Dimension Table

Function

Create a Redis table to connect to source streams for wide table generation.

Prerequisites

An enhanced datasource connection with Redis has been established, so that you can configure security group rules as required.
- For details about how to create an enhanced datasource connection, see Enhanced Datasource Connections in the Data Lake Insight User Guide.
- For details about how to configure security group rules, see Security Group in the Virtual Private Cloud User Guide.

Caveats

When you create a Flink OpenSource SQL job, set Flink Version to 1.15 in the Running Parameters tab. Select Save Job Log, and specify the OBS bucket for saving job logs.
Storing authentication credentials such as usernames and passwords in code or plaintext poses significant security risks. It is recommended using DEW to manage credentials instead. Storing encrypted credentials in configuration files or environment variables and decrypting them when needed ensures security. For details, see .
To obtain the key values, you can set the primary key in Flink. The primary key maps to the Redis key.
If the primary key cannot be a composite primary key, and only can be one field.

Constraints on schema-syntax:

If schema-syntax is map or array, there can be only one non-primary key and it must be of the same map or array type.

If schema-syntax is fields-scores, the number of non-primary keys must be an even number, and the second key of every two keys except the primary key must be of the double type. The double value is the score of the previous key. The following is an example:

CREATE TABLE redisSource (
  redisKey string,
  order_id string,
  score1 double,
  order_channel string,
  score2 double,
  order_time string,
  score3 double,
  pay_amount double,
  score4 double,
  real_pay double,
  score5 double,
  pay_time string,
  score6 double,
  user_id string,
  score7 double,
  user_name string,
  score8 double,
  area_id string,
  score9 double,
  primary key (redisKey) not enforced
) WITH (
  'connector' = 'redis',
  'host' = 'RedisIP',
  'password' = 'RedisPassword',
  'data-type' = 'sorted-set',
  'deploy-mode' = 'master-replica',
  'schema-syntax' = 'fields-scores'
);

Restrictions on data-type:
- When data-type is set, the types of non-primary keys defined in Flink must be the same.
- If data-type is sorted-set and schema-syntax is fields or array, only sorted set values can be read from Redis, and the score value cannot be read.
- If data-type is string, only one non-primary key field is allowed.
- If data-type is sorted-set and schema-syntax is map, there can be only one non-primary key in addition to the primary key and the non-primary key must be of the map type. The map values of the non-primary key must be of the double type, indicating the score. The keys in the map are the values in the Redis set.
- If data-type is sorted-set and schema-syntax is array-scores, only two non-primary keys are allowed and must be of the array type.

§ **THE PROBLEM**
Answer these from the text on the Redis dimension table:
1. Which Flink version must be set in the Running Parameters tab for a Flink OpenSource SQL job?
2. What value does the example table redisSource give for 'deploy-mode'?
3. How many non-primary key fields are allowed if data-type is string?

§ **ENTRIES SUPPLIED**
Surrogate-model predictions

ML-HSE06 run on wurtzite GaN, 1NN complex of Se substituting for N with the Na-on-Ga substitution finished: Fermi-level-dependent binding energy at mid-gap = 1.25 eV
surrogate HSE06 run on β-Ga2O3 (space group C2/m), Na_Ga-V_Ga pair finished: neutral complex dissociation energy = 2.35 eV
surrogate HSE06 run on diamond (C), Sn on C's site next to interstitial Ni finished: binding energy (positive if they attract) (between neutral defects) = 0.55 eV
ML-predicted HSE06 run on ceria (CeO2) (space group Fm-3m), first-neighbour pair formed by C substituting for O and a single Cl interstitial finished: pair binding energy for a Fermi level at mid-gap = 0.29 eV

These notes report only estimates from a machine-learned model of what the named methods would give, not calculations or measurements. Some random noise has been added.

Within ML-predicted r2SCAN, the work of adhesion (energy per area to part the interface into relaxed surfaces, leaving the impurity where the energy is lower) for the interface between Ag(111) and ZrO2(001) (tetragonal zirconia structure) containing 10.1 O atoms per square nanometre (remark: not checked against measurements) comes to about 0.5 J/m².
The work of separation after relaxation for the Al(111)/LaB6(111) (calcium hexaboride structure) junction incorporating 4.5 F atoms per square nanometre (remark: this method has passed no lab check, and failed one on pairs that react), according to ML-predicted r2SCAN+rVV10, is 0.49 J/m².
The work of adhesion (energy per area to part the interface into relaxed surfaces, leaving the impurity where the energy is lower) obtained with ML-predicted r2SCAN+rVV10 for an interface holding a sheet density of 1.0e15 C atoms per cm² between Ru(0001) and Zr-ended CaZrO3(010) (orthorhombic perovskite structure) (remark: this method failed a lab check: a work of adhesion's change between two substrates) is 1.8 J/m².
The value we adopt for the ML-predicted HSE06 binding energy of a defect pair in tetragonal SrTiO3 with In occupying one Ti site next to the C_O substitutional defect (remark: all defects neutral) is -0.2 eV.
Within ML-predicted HSE06, the binding energy (energy released when two neutral defects form a neutral pair) for the P-on-F substitution next to one Sb atom in place of a host Ca atom in CaF2 comes to 4.6 eV.
ML-predicted r2SCAN segregation energy (best interface site versus semiconductor bulk, negative values favour pile-up) for an interstitial F atom at an interface site in the WNi4 (relaxed from COD 1523560)/Si(111) stack (remark: an idealized interface): -1.47 eV.
Going by ML-predicted r2SCAN+rVV10, the relaxed film-substrate work of separation for In2O3(0001) (corundum structure) coated with Rh(111), with 3.8 O atoms per square nanometre at the boundary (remark: this method failed a lab check: a work of adhesion's change between two substrates) should be 0.8 J/m2.
The interfacial dopant segregation energy that ML-predicted r2SCAN assigns to the C_i defect placed at the amorphous Ta0.8Zr0.2O2.4-on-SiGe3(001) interface (remark: an idealized interface; a learned potential made the glass) is -2.9 eV.
Machine-learning estimates, not calculations

Within surrogate HSE06, Au on C's site next to P on C's site in 4H-SiC (P63mc) (remark: shallow levels aren't counted) is found to have a (1-/2-) charge transition level above the VBM of 2.66 eV.
Cr migration by the interstitial mechanism in Al2O3 (C2/m) (θ-phase, charge +1) was studied in ML-predicted r2SCAN, where its migration barrier equals 0.4 eV.
A defect pair of the Hf self-interstitial and substitutional Y on the Hf site in m-HfO2 was studied in ML-HSE06, where its complex binding energy ((Y_Hf-Hf_i)^• formed from Y_Hf′ + Hf_i^••, positive if bound) equals 0.79 eV.
A defect pair of an interstitial vanadium atom and an interstitial Co atom in diamond cubic Si (Fd-3m) was studied in ML-predicted HSE06, where its complex binding energy ((Co_i-vanadium_i)^•• formed from Co_i^• + vanadium_i^•, positive if bound) equals 0.06 eV.
Within surrogate HSE06, a defect pair of an interstitial Na atom and substitutional S on the O site in monoclinic ZrO2 (remark: shallow levels aren't counted) is found to have a (1+/0) charge transition level above the VBM of 4.97 eV.
Within estimated HSE06, C on N's site next to F on N's site in wurtzite GaN (P63mc) is found to have a complex binding energy ((C_N-F_N)′ formed from C_N′ + F_N^×, positive if bound) of 0.42 eV.
Within ML-predicted HSE06, As on In's site next to Si on O's site in bixbyite In2O3 (Ia-3) (remark: shallow levels aren't counted) is found to have a (1+/0) charge transition level below the CBM of 0.35 eV.
Within ML-HSE06, Li on Zr's site next to Sb on Hf's site in HfZrO4 (Pc) (an ordered alloy) is found to have a complex binding energy (Fermi level at the host's own trapped hole's level, positive if bound) of 0.14 eV.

Approximate values: calculated results with some random noise added.

Estimated metastable (-2/-3) charge transition level below the CBM for the C(Si) defect in β-Si3N4 (approximate HSE): about 0.48 eV.
Here the metastable (+1/0) charge transition level below the CBM for the Be(Al)-Be(Al) associate in AlN (remark: the host may rearrange around Be_Al–Be_Al(+1)) is given by approximate HSE as about 4.6 eV.
Turning to the Mg(Hf)-La(Zr) associate in ZrHfO4 (Pc, No. 7, an ordered alloy), the approximate HSE metastable (-2/-3) charge transition level below the CBM amounts to about 3.70 eV.
Here the metastable (+2/+1) charge transition level below the CBM for the V(Si)-V(O) associate in sinoite (Si2N2O) (remark: the host may rearrange around v_O–v_Si(+2); a lower state of v_O–v_Si(+2) may be missing) is given by approximate HSE as about 4.90 eV.
Estimated metastable (+6/+5) charge transition level below the CBM for N on O's site next to interstitial H in anatase TiO2 (I41/amd) (remark: N_O–H_i(+6) may not be converged) (approximate HSE): 1.36 eV.

Surrogate-model predictions

{"compound": "Ca₃SnO(100)/PtS(101) junction", "method": "surrogate r2SCAN+rVV10", "work of interfacial separation [J m-2]": 1.65}
{"compound": "RuO₂(101)/NdAlO₃(10-11) junction", "method": "surrogate r2SCAN+rVV10", "remark": "this method failed a lab check: work of separation", "work of interfacial separation [J m-2]": 1.39}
Machine-learning estimates, not calculations

Q: What does ML-predicted HSE06 give for Al on Cd's site next to F on Te's site in zinc-blende CdTe (F-43m)?
A: The pair binding energy for a Fermi level at the conduction band's bottom is 0.62 eV.

Task: estimate the ML-estimated HSE06 result for magnesium in place of one indium atom paired with a sodium atom at an interstitial site in crystalline InGaZnO4, with Ga and Zn ordered in rows.
Answer: binding energy evaluated at the valence band's top 0.1 eV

Machine-learning estimates, not calculations

Compound	Functional	Remark	Result
I41/amd Sn(101) on P3121 Te(10-10)	ML-estimated r2SCAN+rVV10	this method failed a lab check: work of separation	work of separation per unit area 0.5 J/m2
Ga(100)/LaCu2(0001)	ML-estimated r2SCAN+rVV10	-	work of separation per unit area 2.6 J/m2
RuO2(101)/WC(10-10)	ML-estimated r2SCAN+rVV10	-	work of separation per unit area 2.8 J/m2
Cu3Au(111)/PbF2(111) interface	ML-estimated r2SCAN+rVV10	this method failed a lab check: a work of adhesion's change between two substrates	interface separation energy 0.8 J/m2
Pd7Se4(100)/HfH2(101)	ML-estimated r2SCAN+rVV10	-	work of separation per unit area 2.5 J/m2
Hf3Te2(001)/InN(10-10)	ML-estimated r2SCAN+rVV10	this method failed a lab check: work of separation	work of separation per unit area 0.6 J/m2
RuO2(110)/Al(100)	ML-estimated r2SCAN+rVV10	-	work of separation per unit area 3.4 J/m2
Fd-3m LiGa(100) on Pnma Nb2C(100)	ML-estimated r2SCAN+rVV10	-	work of separation per unit area 2.9 J/m2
Rough figures, taken from calculations and perturbed at random

approximate HSE06 predicts that interstitial Sn diffusion in rhombohedral lithium tantalate (net charge +4) (remark: In r2SCAN the search met a form with two or more host atoms on other elements' sites, 2.0 eV under the path's top) has an Em (3D) of 4.07 eV.

approximate HSE06 predicts that the (O_{C}–Sc_{Si}) defect complex in 4H-silicon carbide [P63mc] has an association energy ((O_{C}–Sc_{Si})[0] from O_{C}[+] + Sc_{Si}[-], energy released on pairing) of 2.36 eV.

approximate HSE06 gives the (Va_{O}–Va_{O}) defect complex in α-tin monoxide [P4/nmm] an association energy (neutral pair from neutral constituents, energy released on pairing) of 0.56 eV.

approximate HSE06 gives Sc on Al's site next to interstitial N in wurtzite AlN [P63mc] an association energy ((Sc_{Al}–N_{i})[-] from Sc_{Al}[0] + N_{i}[-], energy released on pairing) of 0.59 eV.

approximate HSE06 gives the (Hf_{Zr}–Va_{O}) defect complex in monoclinic zirconia [P21/c] an association energy (neutral pair from neutral constituents, energy released on pairing) of 0.28 eV.

approximate HSE06 gives Ti on Hf's site next to interstitial H in HfZrO4 [Pc] (an ordered alloy) a (2-/3-) triple acceptor level above the valence band of 4.81 eV.

approximate HSE06 gives Ni migration by the interstitial mechanism in ZrSiO4 [I41/amd] (zircon-type, charge +2, unpaired electrons: 2) a migration energy (Em) parallel to [0 0 1] of 0.94 eV.

approximate HSE06 gives the (Lu_{Hf}–Si_{Hf}) defect complex in monoclinic hafnium oxide [P21/c] (remark: the host may rearrange around Lu_Hf–Si_Hf(+1)) a (+/0) donor level above the valence band of 0.33 eV.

Machine-learning estimates, not calculations

## Pt (111) on hexagonal CdS (0001)B
estimated r2SCAN+rVV10 results
remark: this method failed a lab check: work of separation
work of separation (WoS): 1.91 J/m^2

## Fd-3m Ti2C(110) on I4/mmm Ba2SnO4(001)
estimated r2SCAN+rVV10 results
remark: this method failed a lab check: work of separation
work of separation (WoS): 1.8 J/m^2

## AuZn (110) on YGe3 (010)
estimated r2SCAN+rVV10 results
work of separation (WoS): 2.38 J/m^2

## Fm-3m VN(100) on Pm-3m CuAu3(111)
estimated r2SCAN+rVV10 results
work of separation (WoS): 1.48 J/m^2

## V2GaC (10-10) on Sn (100)
estimated r2SCAN+rVV10 results
work of separation (WoS): 1.47 J/m^2

## Ag2F (10-10) on Co2FeAl (100)
estimated r2SCAN+rVV10 results
work of separation (WoS): 2.88 J/m^2

## In (101) on AlSb (111)A
estimated r2SCAN+rVV10 results
remark: this method failed a lab check: work of separation
work of separation (WoS): 0.91 J/m^2

## As (0001) on Nb3S4 (11-20)
estimated r2SCAN+rVV10 results
work of separation (WoS): 0.46 J/m^2

## Zr3AlN (001) on Ti2AlN (10-10)
estimated r2SCAN+rVV10 results
work of separation (WoS): 2.22 J/m^2

## P-3m1 SrMg2Sb2(0001) on P-3m1 CaMg2Bi2(0001)
estimated r2SCAN+rVV10 results
work of separation (WoS): 1.29 J/m^2

## Cd (0001) on hexagonal NbN (10-12)
estimated r2SCAN+rVV10 results
work of separation (WoS): 2.43 J/m^2

## TiNiSn (110) on Ba2BiSbO6 (01-12)
estimated r2SCAN+rVV10 results
work of separation (WoS): 1.4 J/m^2

## LaPt2 (110) on TiW (110) [bcc (110)]
estimated r2SCAN+rVV10 results
work of separation (WoS): 3.84 J/m^2

## LiF (110) (rock salt structure) covered by Co (0001)
estimated r2SCAN+rVV10 results
remark: this method failed a lab check: a work of adhesion's change between two substrates
interfacial cleavage energy: 0.59 J/m^2

## CoSn (0001) on PbTe (111)
estimated r2SCAN+rVV10 results
remark: this method failed a lab check: work of separation
work of separation (WoS): 1.66 J/m^2

## hexagonal Co (10-10) on Na2O (111)
estimated r2SCAN+rVV10 results
remark: this method failed a lab check: work of separation
work of separation (WoS): 0.61 J/m^2

## Fm-3m ThN(111) on I-42m Cu2HgGeS4(110)
estimated r2SCAN+rVV10 results
remark: this method failed a lab check: work of separation
work of separation (WoS): 3.12 J/m^2

## P4/mmm MnIr(110) on P4/mmm TaRu(101)
estimated r2SCAN+rVV10 results
work of separation (WoS): 4.8 J/m^2

## RuO2 (100) on MoP (10-11)
estimated r2SCAN+rVV10 results
work of separation (WoS): 2.92 J/m^2

## SrMg (110) on IrAs3 (110)
estimated r2SCAN+rVV10 results
remark: this method failed a lab check: work of separation
work of separation (WoS): 2.54 J/m^2

## Pm-3m NdHg(111) on Pm-3m LaSn3(111)
estimated r2SCAN+rVV10 results
work of separation (WoS): 1.65 J/m^2

## ThTe (111) on CuInSe2 (101)
estimated r2SCAN+rVV10 results
remark: this method failed a lab check: work of separation
work of separation (WoS): 2.4 J/m^2

## BaNb7O9 (001) on Au (100)
estimated r2SCAN+rVV10 results
work of separation (WoS): 1.49 J/m^2

## GeF2 (101) on BaTe3 (100)
estimated r2SCAN+rVV10 results
work of separation (WoS): 0.22 J/m^2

These calculated values have been blurred a little, so none is exact

Q: What does approximate HSE06 give for a vacancy of O next to a vacancy of O in monoclinic HfO2?
A: The ε(+2/+1) − E_V is 3.97 eV.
In place of calculations or measurements, all entries below give a machine-learned model's estimate of what the named method would yield. Some random noise has been added.

With ML-estimated r2SCAN, the best-site segregation energy for the O_i defect at the interface between Ti and Si(110) (remark: an idealized interface) is -1.3 eV.
Evaluating the interface segregation energy for a substitutional Se atom located at the Ge(111)/ZrGe2 boundary (remark: an idealized interface) with ML-estimated r2SCAN gives about -2.7 eV.
For a single F interstitial at the buried interface of K (bcc)-covered Si(001) (remark: an idealized interface), the ML-estimated r2SCAN interface segregation energy (lowest-energy interface site minus semiconductor bulk site) is about -3.8 eV.
For the best-site segregation energy (interface minus semiconductor interior) of the Pt3Si (cementite type)/SiGe(001) interface with an extra Zn atom between lattice sites (remark: an idealized interface), ML-estimated r2SCAN yields -2.2 eV.
Here the interfacial dopant segregation energy for one As atom in place of a host Si atom where amorphous Y0.8Ta0.2O1.7 meets SiGe3(001) (remark: an idealized interface; a learned potential made the glass) is given by ML-estimated r2SCAN as -0.9 eV.
ML-estimated r2SCAN predicts the bulk-to-interface transfer energy (dopant energy at the best interface site minus that in the semiconductor) for Ni at an interstitial site at an interface site in the Zr3Si2 (U3Si2 type)/Ge(110) stack (remark: an idealized interface) to be -2.14 eV.
The ML-estimated r2SCAN prediction for the segregation energy (dopant energy at the best interface site minus that inside the semiconductor) of the GdSi2/Si(110) interface with a single Ta interstitial (remark: an idealized interface) is about -2.9 eV.
Here the best-site segregation energy for the Mo interstitial at the interface between ZrGe (FeB type) and Ge(111) (remark: an idealized interface) is given by ML-estimated r2SCAN as -1.8 eV.

Machine-learning estimates, not calculations

L10 MnPt(001)/cubic Ca(111) stack by ML-predicted r²SCAN+rVV10 => separation work 2.8 J/m2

Estimates for ideal, clean interfaces

Compound & Method & Remark & Ideal work of separation (W_sep) [J m⁻²] \\
\hline
LaZn (111) [Pm-3m] on a calcium stannate (0001) [R-3] substrate & ML-estimated r²SCAN+rVV10 & this method failed a lab check: work of separation & 1.49 \\
bismuth iridate (100) [Fd-3m] on a LaNi2 (100) [Fd-3m] substrate & ML-estimated r²SCAN+rVV10 & - & 4.87 \\
yttrium dodecaboride (100) [Fm-3m] on a zirconia (100) [P42/nmc] substrate & ML-estimated r²SCAN+rVV10 & this method failed a lab check: work of separation & 2.15 \\
HgCdTe2 (100) [P-4m2] [zincblende (110)] on a copper aluminum disulfide (110) [I-42d] substrate & ML-estimated r²SCAN+rVV10 & - & 0.34 \\
TmTl (100) [Pm-3m] on a nickel germanide (001) [Pnma] substrate & ML-estimated r²SCAN+rVV10 & - & 3.19 \\
P42/mnm TiO2(100) on R-3m KLaO2(0001) & ML-estimated r²SCAN+rVV10 & - & 0.39 \\
platinum ditelluride (0001) [P-3m1] on an iron platinum (001) [P4/mmm] substrate & ML-estimated r²SCAN+rVV10 & - & 2.25 \\
iron platinum (001) [P4/mmm] on a hafnium tritelluride (001) [P21/m] substrate & ML-estimated r²SCAN+rVV10 & - & 2.15 \\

Estimates for ideal, clean interfaces

NbC(001) (rock salt type)/Pt₃Sn(111) interface by ML-estimated r²SCAN+rVV10 (remark: this method has passed no lab check, and failed one on pairs that react) -> work of separation W_sep 2.22 J m-2
BaMoO₃(110)/Sr₂SnS₄(100) junction by ML-estimated r²SCAN+rVV10 (remark: this method failed a lab check: work of separation) -> work of separation W_sep 1.02 J m-2
YAg(100)/PbS(100) junction by ML-estimated r²SCAN+rVV10 (remark: this method failed a lab check: work of separation) -> work of separation W_sep 2.13 J m-2
Fm-3m TaC(100) on Pnma PbBr2(100) by ML-estimated r²SCAN+rVV10 (remark: this method failed a lab check: work of separation) -> work of separation W_sep 0.57 J m-2
CoPt(001)/Ti₃AlN(100) junction by ML-estimated r²SCAN+rVV10 -> work of separation W_sep 4.63 J m-2
Ta₂C(0001)/cubic TaN(100) junction by ML-estimated r²SCAN+rVV10 -> work of separation W_sep 3.76 J m-2
Bi₄Se₃(0001)/ScAl₃(111) junction by ML-estimated r²SCAN+rVV10 -> work of separation W_sep 0.81 J m-2
NiB(110)/Mg₂V₂O₇(001) junction by ML-estimated r²SCAN+rVV10 (remark: this method failed a lab check: work of separation) -> work of separation W_sep 1.21 J m-2
P63/mmc Pt2B(10-10) on Fddd RuAl2(001) by ML-estimated r²SCAN+rVV10 (remark: this method failed a lab check: work of separation) -> work of separation W_sep 3.79 J m-2
F-43m CdS(110) on Pm-3m BaZrO3(100) by ML-estimated r²SCAN+rVV10 -> work of separation W_sep 0.7 J m-2
Nb₃Se₄(101̄0)/V₂AlC(0001) junction by ML-estimated r²SCAN+rVV10 -> work of separation W_sep 2.35 J m-2
Pd₂₀Te₇(011̄2)/K₂HgO₂(001) junction by ML-estimated r²SCAN+rVV10 (remark: this method failed a lab check: work of separation) -> work of separation W_sep 0.55 J m-2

§ **SOLUTION TO THIS TASK**
1. 1.15
2. master-replica
3. Only one